The word ‘label’ to refer to ‘text in an exhibition’ is a hang-up of ivory tower snobbery and needs to stop. And ‘didactic’ to mean ‘a panel on the wall with lots of words on it’ is even worse. Ready to argue? OK.

Labels

The word ‘label’ in Australian and US Museums is ubiquitous in exhibition development. I have come across ‘wall labels’ and ‘case labels’ and ‘screen labels’ — the term is used whenever there is text. Why does it bother me so? Let’s get the definitions:

Wikipedia:
a classifying phrase or name applied to a person or thing

Merriam Webster:
a :a slip (as of paper or cloth) inscribed and affixed to something for identification or description
b :written or printed matter accompanying an article to furnish identification or other information
c :a descriptive or identifying word or phrase

So in our context, a label is a device that carries information, and that information is directly and only related to the object it labels. Implied is that the reading of said label will increase ones knowledge of the object. There’s nothing wrong with this

Some assumptions of mine — the purpose of an exhibition is to connect audiences with objects and stories, with the desired result that their knowledge, emotional world and social connection grows. If a person is moved but remembers no facts — that’s fine. If they learn a lot of facts but don’t really feel much — that’s fine as well. We respect difference, and we are happy with multiple outcomes.

So the term label conflicts with this in two ways. First, it puts objects at the inviolable centre of the exhibition. This is a sucky assumption — sometimes the storytelling is unrelated to objects. Oral histories, to take a supersimple example, might be the exhibition’s major assets and audience connection. How could words with a screen of audio oral histories be called a ‘label’?

Secondly, both ‘label’ and ‘didactic’ puts factual communication as the prime purpose of text in an exhibition. All the words in the definition are grounded in the domain of knowledge. I once saw a funery urn (I forget where) with words alongside saying ‘what will happen when you die? Will anyone remember you?’ That’s really great text, prompting all sorts of emotional responses. But it’s not in any way a ‘label’.

I wrote one once, for an echidna collected by Darwin, that was simply

…in order to secure them, it was necessary to jump off one’s horse as quickly as possible, otherwise, they would have disappeared by burrowing into the sandy soil…

There’s no information there about the object, not really. But it’s a very different picture of Darwin to the beardy old guy. This is a good label (my remembering it 19 years later is a clue!).

I think it also reinforces a model of museum practice that could be expressed as:

Museum = (Room containing [ [wall panel] + [painting + label] x n ] ) x n

I think we should be thinking of ‘words’ like we do ‘sound’ or ‘image’ – something that enables meaning-making by an audience. We start with the audience and the meaning and orient our text within the panoply of engagement options. There’s a compelling case that wall panels and zero labels might be better, or object labels and zero wall panels, but this isn’t something one can engage with unless we overt and discuss this underlying thinking implied by our language.

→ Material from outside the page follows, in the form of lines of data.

Compound  Space group  Case  Method  Result
Sc4Pt2CuZn(11-20)  R-3m, rhombohedral  d_slab = 6.9 Å  r2SCAN  mean nearest-neighbour distance 2.748 Å; geometric slab thickness excluding atomic radii 4.862 Å; separation of the closest pair of atoms 2.610 Å
Y2ScN3(11-20)  P-3m1, trigonal  d_slab = 8.4 Å  HSE06  mean nearest-neighbour distance 2.234 Å; geometric slab thickness excluding atomic radii 6.695 Å; separation of the closest pair of atoms 2.127 Å
IrIn2  -  (110)-oriented slab, t ≈ 9 Å, outermost In atoms replaced with Zn  PBEsol  mean nearest-neighbour distance 2.573 Å; thickness between the outermost atoms 6.243 Å; minimum distance d_min from a substitution site to any atom in the rest of the slab 2.546 Å
Sr2PdGa3(11-20)  P-6m2, hexagonal  d_slab = 8.7 Å  r2SCAN  mean nearest-neighbour distance 2.721 Å; geometric slab thickness excluding atomic radii 6.669 Å; separation of the closest pair of atoms 2.413 Å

Calculated properties

At the r2SCAN (Freysoldt) level, F on a 3-fold site in a 3 nm HfO2 film over a 1.4 nm SiO2 interfacial layer with a −0.2 V dipole layer shows an E_B of 0.000 eV, a common logarithm of the drift in threshold voltage in mV of -0.549, a log10 of the gate leakage current density in A/cm² of -3.86 and a log₁₀ of the random telegraph noise (RTN) in µV of 2.27.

First-principles data

Formula & Space group & Method & Result \\
\hline
Ba6AuGa2N & P21/c & r2SCAN & mean Bader charge on barium atoms 1.12 e; mean Bader charge on gold atoms -1.20 e; mean Bader charge on gallium atoms -1.82 e; mean Bader charge on nitrogen atoms -1.86 e \\
Ir$_{6}$NiRh & P4/mmm, tetragonal & r2SCAN & mean Bader charge on nickel atoms 0.42 e; mean Bader charge on rhodium atoms 0.19 e; mean Bader charge on iridium atoms -0.10 e \\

First-principles data

When tristrontium silicate (101)/Ag2GeS3(100) is calculated with r²SCAN+rVV10, the work of separation is 0.70 J/m², the shortest distance across is 2.16 Å and the interface dipole is -1.04 eV.
We ran r²SCAN+rVV10 on F-43m BP(110) on P63mc MgTe(10-10) and found that its work of separation is 0.59 J/m², its shortest distance across is 2.35 Å and its interface dipole is 0.02 eV.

First-principles data

crystal  space group  method  result
CoCuCs₃O₄  Immm, orthorhombic  DFT-r2SCAN  formation enthalpy -1.3 eV per atom
palladium(II) chloride  R3̄, rhombohedral  DFT-PBE  net spin moment 0.0 μB per atom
DFT results

At the r²SCAN level, orthorhombic Mg2Co5CuB2 (magnesium cobalt copper boride) (Pbam) shows a total magnetic moment per atom of 0.0 Bohr magnetons per atom. According to r²SCAN, LaPaS3 (Pnma) has a computed energy band gap of 0.0 eV.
Simulation summary

Within r2SCAN, Ag₂ZnGeS₄ (space group Pmn2₁, no. 31) is found to have a Pugh's ratio B/G of 3.22, a longitudinal speed of sound of 4.41 km s⁻¹, a S-wave velocity VS of 2.07 km s⁻¹, an average sound velocity of 2.33 km s⁻¹, a Debye temperature θD of 249 K and a κL,min of 0.62 W/m-K.
Within r2SCAN, HfPd₂Zn (space group I4/mmm, no. 139) is found to have a density of states at the Fermi level with spin-orbit coupling of 0.29 per eV per atom.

First-principles data

BaIrO3 [P6_3/mmc] by OFR2 → DOS within ~0.2 eV of EF 0.478 states/eV per atom
Co2HfRu2Sc2Ti [P4mm], [001]–[110] shear strain: +2.25% by r²SCAN → DOS within ~0.2 eV of EF 0.392 states/eV per atom, spin polarisation near the Fermi level 38.93 %, largest on-site spin moment 1.240 μB, energy difference ΔE with respect to the unstrained lattice 1.627 meV atom⁻¹, shear stress component 1.552 GPa
Pt8Pb [I4/mmm] by LDA → DOS within ~0.2 eV of EF 1.148 states/eV per atom
Hf6PtAl2 [P-62m] by PBEsol → DOS within ~0.2 eV of EF 0.868 states/eV per atom
Bi2Te3-type In2Te3 [R-3m] by TM → DOS within ~0.2 eV of EF 0.259 states/eV per atom
CaGa3Li [I-4m2] by rSCAN → DOS within ~0.2 eV of EF 0.329 states/eV per atom
Co5Fe3 [Pmmm] by PBEsol → DOS within ~0.2 eV of EF 0.997 states/eV per atom, spin polarisation near the Fermi level -70.73 %, largest on-site spin moment 2.660 μB
Si [I4/mmm] by PBEsol+SOC → DOS within ~0.2 eV of EF 0.404 states/eV per atom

| Formula | Symmetry | Functional | Plasma frequency ω_p [eV] | v_F,rms [×10⁵ m/s] | ρλ [×10⁻¹⁶ Ω m²] | min. plasma freq. [eV] | Largest principal plasma frequency [eV] | Figure of merit ρλ along the optimal transport axis [×10⁻¹⁶ Ω m²] |
|---|---|---|---|---|---|---|---|---|
| LaAuIn | P-62m, hexagonal | r2SCAN | 2.76 | 4.14 | 27.7 | 2.11 | 3.73 | 15.9 |
| Ag5In2Ga4 | C2/m | r2SCAN | 5.94 | 9.02 | 13.4 | 5.58 | 6.20 | 13.0 |
| SrCa3Zn8 | R3m | r2SCAN | 5.39 | 6.63 | 12.0 | 5.37 | 5.40 | 11.9 |
| WNiRh6 | C2/m, monoclinic | r2SCAN | 4.47 | 3.02 | 8.24 | 4.31 | 4.70 | 7.53 |
| Ni4Pt3Zn | C2, monoclinic | r2SCAN | 4.29 | 2.98 | 11.6 | 3.86 | 4.51 | 10.0 |
| Sc2HfNbO | P4/mmm | r2SCAN | 3.89 | 4.09 | 14.0 | 3.47 | 4.09 | 12.9 |
| La5Bi4Se | Immm, orthorhombic | r²SCAN+rVV10 | 2.53 | 5.31 | 42.3 | 2.23 | 2.69 | 37.9 |
| Hf3Pd2Cu2As4 | Pm, monoclinic | r2SCAN | 2.32 | 3.13 | 30.3 | 2.15 | 2.56 | 25.9 |
| Ag14AuBi | Amm2, orthorhombic | r2SCAN | 5.44 | 8.32 | 15.0 | 5.37 | 5.55 | 14.3 |
| Ti4Al2CN | P-3m1, trigonal | r2SCAN | 3.21 | 3.12 | 17.0 | 2.38 | 3.56 | 15.1 |
| Li2BaMg2Ge2 | R-3m, rhombohedral | r2SCAN | 0.66 | 2.63 | 312 | 0.64 | 0.67 | 302 |
| MgMnPtO6 | P-31c, trigonal | r2SCAN | 1.95 | 1.87 | 26.0 | 1.45 | 2.69 | 14.6 |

Why do I care? I think it leads us to default to this model – somewhat art gallery-ish – when for many (science museum, social history museum) it isn’t automatically the best.

And I think it makes us lazy. If the facts are there, the label is ‘correct’. We rarely have conversation about the label’s purpose, so ‘some facts about the object’ becomes the default. And when our practice is suffused with informational assumptions, we do not make the effort to level up heart with head, feeling with fact. We may choose that factual communication is the core purpose of this text right here by the object. But let’s make that a choice not a default.

Language is powerful. We, in our colonially-derived organisations, know this. Our use of language is important if we are to serve our audiences well. We should develop our practice to be genuinely ‘media neutral’ — all the types of purpose in an exhibition might be delivered through all types of medium, so we should detox our noun phrases from our didactic academic assumptions.